Prediction of the Degree of Bonding in the Extrusion Deposition Additive Manufacturing Process of Semi-Crystalline Polymer Composites

The Extrusion Deposition Additive Manufacturing (EDAM) process is a manufacturing process used to produce three-dimensional objects made by deposition of molten polymer composite in a layer-by-layer fashion. Printing with fiber reinforced, semi-crystalline polymers provides for the manufacture of molds that can be used in high-temperature composite prototype molding applications. Further, the EDAM is scalable and can provide printed geometries in the centimeter to meter scales. However, in plane (X-Y) fiber orientation of the extrudate results in mechanical properties in the stacking orientation (Z) that are governed by the bond formed between adjacent extrudate layers. The quality of this interlayer bond is strongly influenced by the processing conditions, namely temperature and printing history. Therefore, simulation tools are required to predict the influence of printing conditions on the interlayer bond strength and to optimize printing parameters for maximum interlayer bond strength.
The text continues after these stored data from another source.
First-principles data

Mg4Rh3 (space group I4/mmm) / r2SCAN meta-GGA / per-atom electron population of the occupied Rh(4d) states 8.9 / occupied Rh 4d band center relative to the Fermi level -1.78 eV
YMgIr2Ga2 (space group P-3m1) / r2SCAN meta-GGA / Ir–Ga nearest-neighbor distance 2.51 Å / Mg–Ir nearest-neighbor distance 2.75 Å / Y–Ga nearest-neighbor distance 3.09 Å
Zr2Te (space group C2/m) / r²SCAN+rVV10 / C46 -1.2 GPa
Nb6Mn5Fe (space group Immm) / r2SCAN meta-GGA / per-atom electron population of the occupied Nb(4d) states 4.3 / occupied Nb 4d band center relative to the Fermi level -2.76 eV / per-atom electron population of the occupied Mn(3d) states 5.9 / occupied Mn 3d band center relative to the Fermi level -1.90 eV / per-atom electron population of the occupied Fe(3d) states 6.8 / occupied Fe 3d band center relative to the Fermi level -2.16 eV
PbFeIn2O6 (space group R3) / r²SCAN+U / mean Bader charge on lead atoms 1.68 e / mean Bader charge on iron atoms 1.90 e / mean Bader charge on indium atoms 1.95 e / mean Bader charge on oxygen atoms -1.25 e
La2Sc2CSb2 (space group I4/mmm) / r2SCAN meta-GGA / La atomic magnetic moment μ(La) 0.09 μB / Sc atomic magnetic moment μ(Sc) 0.12 μB
Ba2Co2P2N (space group C2/m) / r2SCAN meta-GGA / EFG V_zz (Ba) 1.43 ×10²¹ V/m² / Ba-site field-gradient asymmetry parameter 0.63 / unsigned quadrupole coupling constant (QCC) of Ba 8.18 MHz / frequency of the uppermost Ba NQR line 4.35 MHz / EFG V_zz (Co) -4.99 ×10²¹ V/m² / Co-site field-gradient asymmetry parameter 0.52
Na4Mn2(P2O7)F6 (space group P2/c) / r²SCAN+U / per-atom electron population of the occupied F(2p) states 5.7 / DOS-weighted average of E − E_VBM over occupied F 2p states -3.88 eV
NdCo2B2 (space group P2_1/c) / r2SCAN meta-GGA / per-atom electron population of the occupied Nd(5d) states 2.1 / occupied Nd 5d band center relative to the Fermi level -2.93 eV / per-atom electron population of the occupied Co(3d) states 7.8 / occupied Co 3d band center relative to the Fermi level -1.92 eV / per-atom electron population of the occupied B(2p) states 2.6 / occupied B 2p band center relative to the Fermi level -3.36 eV
YbV4O8 (space group P2_1/c) / HSE06 hybrid DFT / calculated E_gap 1.43 eV
CsRb2SiF7 (space group P4/mbm) / r2SCAN meta-GGA / slope of E_g versus pressure 153 meV/GPa / calculated band-gap deformation potential dE_g/d ln V -4.66 eV / calculated rate of change of the minimum vertical gap with the natural logarithm of volume -4.66 eV / incompressibility K 30.5 GPa
Ag4Cu3F10 (space group Immm) / r²SCAN+U / V/N 13.0 A^3/atom
Mg2GeO4 (space group Pnma) / r2SCAN meta-GGA / electron effective mass along the c axis 0.37 mₑ / electron effective mass along [010] 0.41 mₑ / effective electron mass in the a direction 0.44 mₑ
Ga2TeSeS (space group Cc) / r²SCAN+rVV10 / shear modulus G 21.1 GPa / Young's modulus E 52.1 GPa / Poisson ratio (ν) 0.24 / crystal density 4.77 g/cm3 / incompressibility K 32.2 GPa / universal elastic anisotropy index 0.36
SrPd3Ga4 (space group P4/mmm) / r2SCAN meta-GGA / mean Bader charge on strontium atoms 1.41 e / mean Bader charge on palladium atoms -0.95 e / mean Bader charge on gallium atoms 0.36 e
V2Rh3Pt3 (space group P-6m2) / r2SCAN meta-GGA / L* 87 / redness (a*) -1 / color parameter b* -1 / CIELAB chroma C* 1
Y8GaSb3Te4 (space group R-3m) / r²SCAN+rVV10 / B_0 64 GPa
Sc3Pd2Al9 (space group Immm) / r2SCAN meta-GGA / imaginary dielectric function ε_2 (interband only) at 3 eV 17 / imaginary dielectric function ε_2 (interband only) at 5 eV 9.0
Y5Co2Te2 (space group Cmcm) / r²SCAN+rVV10 / Y 4d projected DOS at the Fermi level (states/eV per Y atom) 0.80 / Co 3d projected DOS at the Fermi level (states/eV per Co atom) 0.49 / Te 5s projected DOS at the Fermi level (states/eV per Te atom) 0.009 / Te 5p projected DOS at the Fermi level (states/eV per Te atom) 0.075
PbMoP2O8 (space group C2/c) / r²SCAN+U / energy above the convex hull 0.0 meV atom⁻¹ / crystal density 5.03 g/cm3 / spin-orbit-corrected formation energy per atom -2.254 eV per atom
NiTeSe3 (space group C2/m) / r2SCAN meta-GGA / width of the hyperbolic region 0.00 eV / average interband dielectric loss factor ε″ over the 800–2500 nm band 36
La4ScGa5 (space group P4/mmm) / r2SCAN meta-GGA / density of states at the Fermi energy 0.45 per eV per atom
CoNi2Ga4 (space group I4/mmm) / r2SCAN meta-GGA / unsigned quadrupole coupling constant (QCC) of Ni 3.01 MHz / frequency of the uppermost Ni NQR line 1.69 MHz / EFG V_zz (Ga) 8.37 ×10²¹ V/m² / Ga-site field-gradient asymmetry parameter 0.26 / unsigned quadrupole coupling constant (QCC) of Ga 34.6 MHz / frequency of the uppermost Ga NQR line 17.5 MHz
La10In3Te3 (space group P-62m) / r2SCAN meta-GGA / saturation magnetization 0.041 T / spin polarisation at the Fermi level 12 %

[r2SCAN+rVV10] monoclinic LiGa(BO3)(OH)·H2O (space group Cc, monoclinic): nearest neighbours (H–O) = 0.98 Å, nearest neighbours (B–O) = 1.37 Å, nearest neighbours (Ga–O) = 1.83 Å, nearest neighbours (Li–O) = 1.89 Å
[r2SCAN meta-GGA] tetragonal MgIr4Zn2Sn (space group P4/mmm, tetragonal): nearest neighbours (Ir–Zn) = 2.66 Å, nearest neighbours (Mg–Ir) = 2.66 Å, nearest neighbours (Ir–Sn) = 2.67 Å
[r2SCAN meta-GGA] tetragonal PaMn2Si2C (space group P4/mmm, tetragonal): nearest neighbours (Mn–C) = 2.00 Å, nearest neighbours (Si–Si) = 2.32 Å, nearest neighbours (Pa–C) = 2.58 Å
[r2SCAN meta-GGA] TlCu2ZrF8 (space group C2/m): nearest neighbours (Cu–F) = 1.95 Å, nearest neighbours (Zr–F) = 2.01 Å, nearest neighbours (Tl–F) = 2.84 Å
[r2SCAN meta-GGA] orthorhombic ScIr2Si4 (space group Pnma, orthorhombic): nearest neighbours (Ir–Si) = 2.42 Å, nearest neighbours (Sc–Si) = 2.75 Å
[r2SCAN meta-GGA] Ti2Ni9In (space group P4/mmm): nearest neighbours (Ti–Ni) = 2.49 Å, nearest neighbours (Ni–Ni) = 2.51 Å, nearest neighbours (Ni–In) = 2.56 Å
[r2SCAN meta-GGA] monoclinic MgAg6Al2 (space group C2/c, monoclinic): nearest neighbours (Ag–Al) = 2.69 Å, nearest neighbours (Mg–Ag) = 2.80 Å
[r2SCAN+rVV10] PdV4Te8 (space group R-3m): nearest neighbours (V–Te) = 2.73 Å, nearest neighbours (Pd–Te) = 2.76 Å
[r2SCAN+rVV10] monoclinic C4H12N2O13Si6 (space group C2/c, monoclinic): nearest neighbours (N–H) = 1.04 Å, nearest neighbours (H–C) = 1.09 Å, nearest neighbours (H–O) = 1.50 Å, nearest neighbours (Si–O) = 1.58 Å
[r2SCAN meta-GGA] tetragonal ordered SrIn1.5Ga2.5 (space group P-4m2, tetragonal): nearest neighbours (Ga–Ga) = 2.65 Å, nearest neighbours (In–Ga) = 2.66 Å, nearest neighbours (In–In) = 2.86 Å, nearest neighbours (Sr–Ga) = 3.45 Å
[r2SCAN+rVV10] orthorhombic Cu2GeTe2Se (space group Imm2, orthorhombic): nearest neighbours (Cu–Se) = 2.39 Å, nearest neighbours (Cu–Te) = 2.53 Å, nearest neighbours (Ge–Se) = 2.53 Å
[r2SCAN meta-GGA] trigonal Ni2AlSi2 (space group P-3m1, trigonal): nearest neighbours (Ni–Si) = 2.25 Å, nearest neighbours (Ni–Al) = 2.42 Å
[r2SCAN meta-GGA] tetragonal Pd5AgGe (space group P4/mmm, tetragonal): nearest neighbours (Pd–Ge) = 2.48 Å, nearest neighbours (Pd–Ag) = 2.83 Å, nearest neighbours (Pd–Pd) = 2.83 Å
[r2SCAN+rVV10] monoclinic KAgHfSe2S (space group P2_1/m, monoclinic): nearest neighbours (Hf–S) = 2.50 Å, nearest neighbours (Ag–Se) = 2.57 Å, nearest neighbours (Hf–Se) = 2.70 Å, nearest neighbours (K–Se) = 3.27 Å
[r2SCAN meta-GGA] orthorhombic Ba2PdAg3 (space group Fmmm, orthorhombic): nearest neighbours (Pd–Ag) = 2.73 Å, nearest neighbours (Ba–Pd) = 3.46 Å, nearest neighbours (Ba–Ag) = 3.50 Å
[r2SCAN+rVV10] AgI4 (space group P1): nearest neighbours (Ag–I) = 2.77 Å, nearest neighbours (I–I) = 2.85 Å
[r2SCAN+rVV10] C13H14F3NO3 (space group P21): nearest neighbours (H–O) = 0.99 Å, nearest neighbours (H–N) = 1.02 Å, nearest neighbours (C–H) = 1.08 Å, nearest neighbours (C–O) = 1.22 Å, nearest neighbours (C–F) = 1.34 Å, nearest neighbours (C–C) = 1.39 Å
[r2SCAN+rVV10] C12H14CoN4O5Se2 (space group P-1): nearest neighbours (O–H) = 0.97 Å, nearest neighbours (C–H) = 1.08 Å, nearest neighbours (C–N) = 1.17 Å, nearest neighbours (O–N) = 1.33 Å, nearest neighbours (C–C) = 1.37 Å, nearest neighbours (C–Se) = 1.77 Å
[r2SCAN+U+rVV10] KBiMnCl6 (space group P-31c): nearest neighbours (Mn–Cl) = 2.55 Å, nearest neighbours (Bi–Cl) = 2.72 Å, nearest neighbours (K–Cl) = 3.09 Å
[r2SCAN+rVV10] hexagonal Cs6CrAs4 (space group P6_3mc, hexagonal): nearest neighbours (Cr–As) = 2.29 Å, nearest neighbours (Cs–As) = 3.51 Å
[r2SCAN meta-GGA] Zr2AlSb3 (space group P-4m2): nearest neighbours (Al–Sb) = 2.78 Å, nearest neighbours (Zr–Sb) = 2.98 Å
[r2SCAN meta-GGA] monoclinic LaIrZn11 (space group C2/m, monoclinic): nearest neighbours (Ir–Zn) = 2.54 Å, nearest neighbours (Zn–Zn) = 2.54 Å, nearest neighbours (La–Zn) = 3.20 Å
[r2SCAN meta-GGA] tetragonal MgGaAl2 (space group P4/mmm, tetragonal): nearest neighbours (Al–Al) = 2.88 Å, nearest neighbours (Mg–Ga) = 2.88 Å
[r2SCAN meta-GGA] MgV2Co3Sb3 (space group Cc): nearest neighbours (V–Co) = 2.36 Å, nearest neighbours (Co–Sb) = 2.43 Å, nearest neighbours (Mg–Co) = 2.61 Å
[r2SCAN meta-GGA] orthorhombic Mg8Zn2In (space group Immm, orthorhombic): nearest neighbours (Mg–Zn) = 2.80 Å, nearest neighbours (Mg–Mg) = 2.94 Å, nearest neighbours (Mg–In) = 3.04 Å
[r2SCAN+U] triclinic CsBe2TiF8 (space group P-1, triclinic): nearest neighbours (Be–F) = 1.48 Å, nearest neighbours (Ti–F) = 1.96 Å, nearest neighbours (Cs–F) = 3.04 Å
[r2SCAN meta-GGA] PdGa3 (space group Pnma): nearest neighbours (Pd–Ga) = 2.53 Å
[r2SCAN meta-GGA] tetragonal Hf5Fe4Ag (space group P4/mmm, tetragonal): nearest neighbours (Hf–Fe) = 2.68 Å, nearest neighbours (Hf–Ag) = 3.01 Å
[r2SCAN meta-GGA] orthorhombic La6Au5Ga (space group Immm, orthorhombic): nearest neighbours (La–Au) = 3.17 Å, nearest neighbours (La–Ga) = 3.28 Å
[r2SCAN meta-GGA] trigonal ZnPtF6 (space group P-31c, trigonal): nearest neighbours (Pt–F) = 1.95 Å, nearest neighbours (Zn–F) = 2.02 Å
[r2SCAN meta-GGA] rhombohedral Ba6IrPtAu2 (space group R3, rhombohedral): nearest neighbours (Ba–Ir) = 3.05 Å, nearest neighbours (Ba–Pt) = 3.17 Å, nearest neighbours (Ba–Au) = 3.29 Å
[r2SCAN meta-GGA] cubic Fr2RbInF6 (space group Fm-3m, cubic): nearest neighbours (In–F) = 2.08 Å, nearest neighbours (Rb–F) = 2.68 Å, nearest neighbours (Fr–F) = 3.38 Å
{"compound": "triclinic PbSnTe2 (lead tin telluride)", "space_group": "P-1", "system": "ordered C2/m structure", "method": "PET-OMat-S (machine-learned potential)", "remark": "doubtful: it includes the strain energy of another functional's geometry", "energy relative to the Amm2 order [meV/atom]": -1.653}
{"compound": "wurtzite CdS", "space_group": "P6_3mc", "system": "under +3% shear between [0001] and [11-20]", "method": "DFT-LDA", "calculated band gap [eV]": 1.2, "experiment": "unstrained CdS (wurtzite, P63mc): band gap 2.41 eV (300 K)"}
{"compound": "CoNi3Cu2", "space_group": "P3m1", "method": "EAM (force field)", "volume [Å³/atom]": 11}
{"compound": "tetragonal Sr2Ni4Si3 (strontium nickel silicide)", "space_group": "I-4m2", "method": "OFR2", "remark": "doubtful: it includes the strain energy of another functional's geometry", "formation energy [eV/atom]": -0.3}
{"compound": "cubic NbInF3 (niobium indium fluoride)", "space_group": "Pm-3m", "method": "PET-MAD-S 1.6 (machine-learned potential)", "formation energy [eV/atom]": -1.9}
{"compound": "orthorhombic Cr-Pt compound CrPt", "space_group": "Pmma", "method": "TM", "remark": "not the ground state; doubtful", "formation energy [eV/atom]": -0.2}
{"compound": "tetragonal ZnSn2Se3 (zinc tin selenide)", "space_group": "I4/mmm", "method": "GGA-PBEsol", "volume [Å³/atom]": 24}
{"compound": "tetragonal Nb-Mn-Cu compound Nb2MnCu9", "space_group": "P4/mmm", "system": "constrained to the Nb2MnPt9 lattice", "method": "PBEsol+DMFT", "largest lasting moment of a d shell in the paramagnet [μB]": 3.724, "largest instantaneous moment of a d shell [μB]": 3.794}
{"compound": "Ba3Mg3In2Ga", "space_group": "P-62m", "system": "+3% biaxial strain in the (11-20) plane, other dimensions held", "method": "AM05", "density of states within about 0.2 eV of the Fermi level [states/eV per atom]": 0.989}
{"compound": "orthorhombic NbZrW2C4 (niobium zirconium tungsten carbide)", "space_group": "Imma", "system": "Imma-type order, 46% pairs of dissimilar atoms", "method": "r2SCAN+rVV10+SOC", "density of states within about 0.4 eV of the Fermi level [states/eV per atom]": 0.339}
{"compound": "orthorhombic Cs2SiAsP", "space_group": "Ima2", "method": "r²SCAN", "formation energy [eV/atom]": -0.6}
{"compound": "monoclinic Co-Pt-Ni compound Co3PtNi2", "space_group": "P2/m", "method": "r²SCAN", "formation energy [eV/atom]": 0.0}
{"compound": "triclinic C10H6Se2", "space_group": "P-1", "system": "(001) plane strained biaxially by +1%", "method": "HSE06+D3", "lattice constant a [Å]": 5.802, "lattice constant b [Å]": 8.015, "lattice constant c [Å]": 9.975, "density [g/cm³]": 2.106, "mean distance to the nearest neighbour [Å]": 1.238, "shortest distance from C to its first shell of neighbours [Å]": 1.079}
{"compound": "hexagonal W3GaC2 (tungsten gallium carbide)", "space_group": "P6_3/mmc", "method": "PET-OMAD-S (machine-learned potential)", "formation energy [eV/atom]": 0.1}
{"compound": "monoclinic HfZr3Mo2Si4 (hafnium zirconium molybdenum silicide)", "space_group": "Cm", "method": "GGA-PBEsol", "formation energy [eV/atom]": -0.9}
{"compound": "C5H3ClN2O2", "space_group": "P1", "system": "at 4 GPa", "method": "r2SCAN+D3(BJ)", "calculated band gap [eV]": 2.4}
{"compound": "3R β-CuCNS", "system": "+1.6% [11-20] uniaxial strain, lateral dimensions fixed", "method": "HSE", "calculated smallest direct gap [eV]": 3.644, "hole mass (harmonic mean over directions) [m_e]": 0.699, "energy relative to the unstrained cell [meV/atom]": 0.680, "uniaxial stress, positive in tension [GPa]": 0.460, "experiment": "CuCNS (rhombohedral beta-CuCNS, R3m): smallest direct gap 3.84 eV (film, UV-vis absorption)"}
{"compound": "monoclinic KH2PO3S", "space_group": "Cm", "system": "(001) plane strained biaxially by +3%", "method": "GGA-PBEsol", "calculated band gap [eV]": 4.4}
{"compound": "Ni2In-type Mn2Sn", "system": "ferromagnetic", "method": "r²SCAN", "volume [Å³/atom]": 17, "experiment": "Mn2Sn (P63/mmc): volume 15.23 Å³/atom (diffraction)"}
{"compound": "orthorhombic Ta-Mo compound TaMo3", "space_group": "Immm", "system": "-1% axial strain in the [001] direction", "method": "r²SCAN", "volume [Å³/atom]": 16}
{"compound": "monoclinic Zr4FeNiAs2 (zirconium iron nickel arsenide)", "space_group": "Pm", "method": "N12", "density of states within about 0.2 eV of the Fermi level [states/eV per atom]": 0.847}
{"compound": "monoclinic Zr-Nb compound ZrNb4", "space_group": "C2/m", "method": "GGA-PBEsol", "remark": "without LO-TO splitting", "highest zone-center phonon frequency [cm-1]": 171}
{"compound": "tetragonal Mn2CoGe (manganese cobalt germanide)", "space_group": "P4/mmm", "system": "(001) plane strained biaxially by +1.5%", "method": "GGA-PBEsol", "remark": "doubtful", "magnetocrystalline anisotropy (positive for an easy axis) [meV/atom]": 0.108, "magnetocrystalline anisotropy per volume (positive for an easy axis) [MJ/m³]": 1.471}
{"compound": "hexagonal Cr-Pt-Al compound CrPtAl", "space_group": "P6_3/mmc", "method": "GGA-PBEsol", "remark": "not the ground state", "density of states within about 0.2 eV of the Fermi level [states/eV per atom]": 0.674, "spin polarisation near the Fermi level [%]": 12.40, "shear modulus (Hill average) [GPa]": 52.75, "Young's modulus (Hill average) [GPa]": 140.7, "elastic constant C11 [GPa]": 306.3, "elastic constant C12 [GPa]": 161.1}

DFT results

At the EV93 level, the (110) surface of Cs5F4Cl in C2/m (8.1 Å film) shows an ionization potential of 4.80 eV.
According to DFT-r2SCAN, the (010) facet of monoclinic BiCuSrSe$_{3}$ in No. 11 (t$_{film}$ = 4.1 Å) has an electron affinity of 3.10 eV.
At the SevenNet-0 (machine-learned potential) level, tetragonal Ru$_{3}$V$_{2}$Zr in No. 123 shows a formation energy of -0.33 eV per atom.
According to DFT-r2SCAN, TaNbAs4 in P1 has a bulk modulus of 139 GPa.
According to DFT-PBEsol, the (001) facet of orthorhombic FeCa$_{3}$N$_{3}$ in No. 63 (t$_{film}$ = 7.4 Å) has a computed band gap of 0.00 eV.
According to DFT-HSE06, Cd substituting for Ga in Cu2InGaSe4 in I-42m (1 in 4) (remark: doubtful: it includes the strain energy of another functional's geometry) has a substitution energy of 1.09 eV.
According to SOGGA, the (11$\bar{2}$0) facet of trigonal Sn$_{2}$CaTe$_{3}$ in No. 164 (t$_{film}$ = 8.9 Å) (remark: doubtful: it includes the strain energy of another functional's geometry) has a surface energy of 0.42 J/m².
According to DFT-HSE06, the (0001) facet of rhombohedral V$_{3}$C$_{2}$ in No. 167 (t$_{film}$ = 9.1 Å) has a computed band gap of 0.00 eV.
At the DFT-HSE06 level, the (110) facet of tetragonal InFeZr$_{2}$ in No. 123 (t$_{film}$ = 8.9 Å) shows a net magnetic moment of 0.12 μB per atom.
At the AM05 level, Hf11CdSi8 in I4/m shows a density of states within about 0.4 eV of the Fermi level of 0.536 states/eV per atom.
At the MACE-MPA-0 (machine-learned potential) level, cubic ReSeTe in No. 216 shows a formation energy of -0.30 eV per atom.
According to DFT-PBEsol, cubic Al$_{4}$As$_{3}$P in No. 221 has a volume of 17.6 Å³ per atom.
At the DFT-PBEsol level, the neutral point defect Au$_{Ge}$ in trigonal In$_{3}$AuCa$_{3}$Ge$_{2}$ in No. 157 (calculated in a cell of 27 atoms) shows a density of states within about 0.4 eV of the Fermi level of 0.289 states/eV per atom.
According to DFT-r2SCAN, a Co-on-Ni substitution (Co_{Ni}) in tetragonal MgTiNi2Sb2 in I-42d (1 in 8) has a substitution energy of 0.69 eV.
According to r²SCAN+D3(BJ), monoclinic Mo$_{4}$ZrHfO$_{16}$ in No. 12 has a mean distance from Zr to its 6 nearest neighbours of 2.081 Å and a mean distance from Hf to its 6 nearest neighbours of 2.057 Å.
At the HSEsol level, the (100) facet of orthorhombic Al$_{4}$GaPAs$_{4}$ in No. 44 (t$_{film}$ = 8.0 Å) shows a computed band gap of 1.86 eV.
At the PET-MAD-S 1.6 (machine-learned potential) level, the point defect Pb$_{Ag}$ in tetragonal AgPd$_{5}$Si in No. 123 (sublattice concentration 1/4) shows a substitution energy of -1.24 eV.
At the DFT-r2SCAN level, the (100) surface of LaAuAgGe2 in I-4m2 (8.7 Å film) shows a mean distance to the nearest neighbour of 2.667 Å, a distance between the film's outermost nuclei of 7.056 Å and a shortest distance between two atoms of 2.444 Å.
According to DD-r²SCANH, tetragonal magnesium dicarbide (MgC$_{2}$) in No. 136 has a computed widest gap near the Fermi level of 4.793 eV and a computed gap between filled and empty levels of 4.793 eV.
At the DFT (LDA) level, a two-dimensional structure of rhombohedral VZr$_{3}$S$_{8}$ in No. 166 (layer count 2) shows a net magnetic moment of 0.08 μB per atom.
At the DFT-HSE06 level, the (110) facet of tetragonal PtRh$_{4}$Mg$_{5}$ in No. 123 (t$_{film}$ = 8.7 Å) shows a computed band gap of 0.00 eV.
According to GFN1-xTB (tight binding), the neutral point defect H$_{i}$ in monoclinic Ti$_{5}$NbO$_{12}$ in No. 12 (calculated in a cell of 36 atoms) has a density of states within about 0.4 eV of the Fermi level of 0.579 states/eV per atom.
According to DFT-HSE06, the point defect Au$_{Pt}$ in orthorhombic BiInPt$_{2}$Ti$_{2}$ in No. 43 (sublattice concentration 1/8) (remark: doubtful) has a computed widest gap near the Fermi level of 0.749 eV.
At the rev-vdW-DF2 level, the (11$\bar{2}$0) facet of trigonal SnCuAuAg in No. 156 (t$_{film}$ = 8.4 Å) (remark: doubtful: it includes the strain energy of another functional's geometry) shows a surface energy of 0.83 J/m².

The degree of bonding is defined in the context of this work as the ratio of recovered mode-I critical energy release rate to the critical energy release rate of a fully bonded interface. The degree of bonding is predicted by coupling an autohesion model with the temperature history and the evolution of crystallinity. This method has been implemented in a UMATHT user subroutine and is used together with functionalities deployed in Abaqus 2017 for simulating additive manufacturing methods to predict the evolution of the degree of bonding in the EDAM process. Finally, the predictions for degree of bonding for multiple processing conditions are validated with experimental measurements.